◆ EXERCISE PROMPT
Every line below between the line holding "BiVP₂Br₂; Pm; -;" and the line holding "monoclinic Sr₆AsP₂At₃ (C2/c)", inclusive, should be repeated exactly, and all other lines omitted.

(Saved data entries)
====

Simulation summary

Compound; Space group; Case; Method; Remark; Result; experiment
TaNbN; P4/nmm; (1 0 0) surface, t_film = 6.2 Å; PBE; -; E_surf 2.37 J/m²; -
Ta₃NbO₁₀; Amm2; As dopant on an O site (site 3 of 6), 1-in-20 replacement; r²SCAN; -; "computed largest energy gap near the Fermi level 1.342 eV; computed HOMO-LUMO energy gap ΔEHL 1.342 eV"; -
PtCoOSe; R3m; (112̄0) surface, t_film = 7.9 Å; MACE-MPA-0 (machine-learned potential); -; E_surf 0.17 J/m²; -
Al₆SbP₂As₃; P31m; -; HSE06@PBE; -; computed smallest valence-to-conduction band gap at the same k-point 2.455 eV; -
Mg₃ZnS₃Se; Pmm2; -; r²SCAN; -; electron band mass 0.25 m_e; -
Ag2PdSn; P3m1; (11-20) surface, 7.7 Å film; PET-OMAD-S (machine-learned potential); -; E_surf 0.76 J/m²; -
GaBN₂; P3m1; (112̄0) surface, t_film = 4.3 Å; HSE06@PBE; -; ionization energy 6.06 eV; -
K₂O₆BrCl; R3m; neutral vacant K site (site 1 of 2), 70-atom host supercell; HSEsol; doubtful; total magnetic moment per cell 1 μ_B; -
InAlP₂; P4̄m2; -; PBEsol; -; computed smallest valence-to-conduction band gap at the same k-point 1.329 eV; Al0.5In0.5P (alloy, F-43m): smallest direct gap 2.69 eV (film, 5 K)
SnGeSTe; R3m; (112̄0) surface, t_film = 6.2 Å; PBEsol; -; electron affinity 4.17 eV; -
Ge₅C₃; P4̄3m; -; revPBE; -; largest normal-mode wavenumber at the simulation cell's Brillouin-zone center 566.5 cm^-1; -
CuAl2-type Ta₂Ni; -; (1 0 1) surface, t_film = 7.7 Å; PBE; -; workfunction 4.29 eV; -
InGaNAs; P3m1; (112̄0) surface, t_film = 7.5 Å; PBE+D3(BJ); doubtful: it includes the strain energy of another functional's geometry; E_surf 0.77 J/m²; -
KAlMo2O8; P-3m1; -; HSE06@PBE; -; computed band-gap energy 5.79 eV; -
scheelite hafnium germanate; -; (0 0 1) surface, t_film = 5.2 Å; HSE06@PBE; -; ionization energy 8.72 eV; -
Fe2Co5; C2/m; -; LDA; -; total magnetic moment per atom 1.86 μ_B/atom; -
MnS; R-3m; -; PBEsol; -; "computed largest energy gap near the Fermi level 0.361 eV; computed HOMO-LUMO energy gap ΔEHL 0.361 eV"; -
germanium(II) sulfide; -; 2D form; PBEsol; -; electron affinity 3.50 eV; -
NbSSe; P6₃mc; -; PBE; doubtful: it includes the strain energy of another functional's geometry; formation enthalpy -0.95 eV per atom; -
distrontium copper trioxide; Immm; (0 0 1) surface, t_film = 19.1 Å; PBE; -; workfunction 2.25 eV; -
WFe₂Al; Fm3̄m; -; PBE; not the ground state; V/N 12.5 Å^3/atom; -
BiVP₂Br₂; Pm; -; HSEsol; -; total magnetic moment per atom 0.13 μ_B/atom; -
Ni₃Ga₂Sn₂; C2/m; -; PET-OMat-S (machine-learned potential); -; formation enthalpy -0.26 eV per atom; -
Mg₂Cd₂HgTeSe₄; C2; (1 0 0) surface, t_film = 9.7 Å; r²SCAN; -; computed smallest valence-to-conduction band gap at the same k-point 1.722 eV; -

[HSE06] Hg3MgS2Se2 [Cmm2]: electron effective mass = 0.09 m0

DFT results

trigonal V₂SrO₆ (P3̄1m) by TM -> cell volume per atom 12.8 Å³/atom [observed: V2SrO6 (Pnma): volume = 12.49 Å³/atom (diffraction)]
trigonal NiRh₅ (P3̄m1) by GGA-PBEsol -> cell volume per atom 13.1 Å³/atom
Ta2Mo5 (C2/m) by EAM (force field) -> cell volume per atom 16.2 Å³/atom
hexagonal Ni₅Co (P6̄2m) by r²SCAN -> cell volume per atom 10.5 Å³/atom
monoclinic Ni₇CuAg₂Ca₂ (Pm) by GGA-PBEsol -> cell volume per atom 13.7 Å³/atom
monoclinic Sr₆AsP₂At₃ (C2/c) by r²SCAN -> cell volume per atom 36.5 Å³/atom
tetragonal AgCo₆Ni (P4/mmm), 3 GPa by MACE-MPA-0 (machine-learned potential) -> cell volume per atom 11.6 Å³/atom
Cs2RbAsF6 (Fm-3m), +1.2% biaxial strain in the (110) plane by r²SCAN -> cell volume per atom 21.2 Å³/atom
tetragonal Pt₃Fe (I4/mmm), (001) plane strained biaxially by +1.5% by EAM (force field) -> cell volume per atom 14.0 Å³/atom [observed: unstrained Pt3Fe (Pm-3m): volume = 14.42 Å³/atom (diffraction)]
orthorhombic Zn₂Ni₃Pt₃ (Pmmm) by r²SCAN -> cell volume per atom 13.1 Å³/atom
tetragonal Co₉CrV₂ (P4/mmm) by r²SCAN -> cell volume per atom 10.4 Å³/atom
monoclinic Sn₄Au₄YLa₃ (C2/m) by PET-OMat-S (machine-learned potential) -> cell volume per atom 26.1 Å³/atom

formula & symmetry & case & functional & electron work function [eV] \\
\hline
rhombohedral Cu2 Ru1 Y4 Zn1 (112̄0) surface & R3̄m, rhombohedral & thickness t = 4.9 Å & HSE06 & 2.9 \\
tetragonal Mg1 Rh5 Ta4 (110) surface & P4/mmm, tetragonal & thickness t = 8.2 Å & HSE06 & 4.5 \\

DFT results

| crystal | system | functional | remark | result |
|---|---|---|---|---|
| a free-standing (011) film of 8 cation layers cut from polar orthorhombic (Pca21) ZrO2 | polar axis c, at +3% biaxial strain, with 1 × (OH⁻ added on the positive face and H⁺ added on the negative face) per 40 Å² cell | r2SCAN+rVV10 | not checked against measurements | mean Bader charge of the cations in cation layer 1 from the face the polarization points toward 2.63 e; mean Bader charge of the cations in cation layer 2 from the face the polarization points toward 2.66 e; mean Bader charge of the cations in cation layer 3 from the face the polarization points toward 2.67 e; mean Bader charge of the cations in cation layer 4 from the face the polarization points toward 2.67 e; mean Bader charge of the cations in cation layer 5 from the face the polarization points toward 2.68 e; mean Bader charge of the cations in cation layer 6 from the face the polarization points toward 2.67 e |
| free-standing (201) slab of antipolar orthorhombic (Pbca) Hf₀.₅Zr₀.₅O₂ with 3 cation layers | indexed with a = 10.0 Å, b = 5.2 Å, c = 5.1 Å, alternating Hf/Zr layers, no adsorbates | r2SCAN+rVV10 | not checked against measurements; the film left that phase as it relaxed, and what it became depends on the search | mean cation q_Bader (cation layer 1 from the higher-E_vac face) 2.59 e; mean cation q_Bader (cation layer 2 from the higher-E_vac face) 2.64 e; mean cation q_Bader (cation layer 3 from the higher-E_vac face) 2.59 e |
| isolated slab with 8 metal-atom layers built from bulk ferroelectric Pca21 HfO₂ in the (010) orientation | polar axis ∥ c, surface O-to-F exchange (2 F per O) at a coverage of 2 exchanged O per 26 Å² on each face | r2SCAN+rVV10 | not checked against measurements | mean cation q_Bader (cation layer 1 from the surface, two-face average) 2.75 e; mean cation q_Bader (cation layer 2 from the surface, two-face average) 2.67 e; mean cation q_Bader (cation layer 3 from the surface, two-face average) 2.66 e; mean cation q_Bader (cation layer 4 from the surface, two-face average) 2.66 e |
Calculated properties

monoclinic GaAlO<sub>3</sub> in Cm, no. 8 by DFT (r2SCAN) => mean atomic volume 13.1 Å3/atom
trigonal MoPt<sub>2</sub>Au<sub>2</sub> in P-3m1, no. 164 by MACE-MPA-0 (machine-learned potential) => mean atomic volume 16.5 Å3/atom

====

◆ REPLY TO THE EXERCISE
BiVP₂Br₂; Pm; -; HSEsol; -; total magnetic moment per atom 0.13 μ_B/atom; -
Ni₃Ga₂Sn₂; C2/m; -; PET-OMat-S (machine-learned potential); -; formation enthalpy -0.26 eV per atom; -
Mg₂Cd₂HgTeSe₄; C2; (1 0 0) surface, t_film = 9.7 Å; r²SCAN; -; computed smallest valence-to-conduction band gap at the same k-point 1.722 eV; -

[HSE06] Hg3MgS2Se2 [Cmm2]: electron effective mass = 0.09 m0

DFT results

trigonal V₂SrO₆ (P3̄1m) by TM -> cell volume per atom 12.8 Å³/atom [observed: V2SrO6 (Pnma): volume = 12.49 Å³/atom (diffraction)]
trigonal NiRh₅ (P3̄m1) by GGA-PBEsol -> cell volume per atom 13.1 Å³/atom
Ta2Mo5 (C2/m) by EAM (force field) -> cell volume per atom 16.2 Å³/atom
hexagonal Ni₅Co (P6̄2m) by r²SCAN -> cell volume per atom 10.5 Å³/atom
monoclinic Ni₇CuAg₂Ca₂ (Pm) by GGA-PBEsol -> cell volume per atom 13.7 Å³/atom
monoclinic Sr₆AsP₂At₃ (C2/c) by r²SCAN -> cell volume per atom 36.5 Å³/atom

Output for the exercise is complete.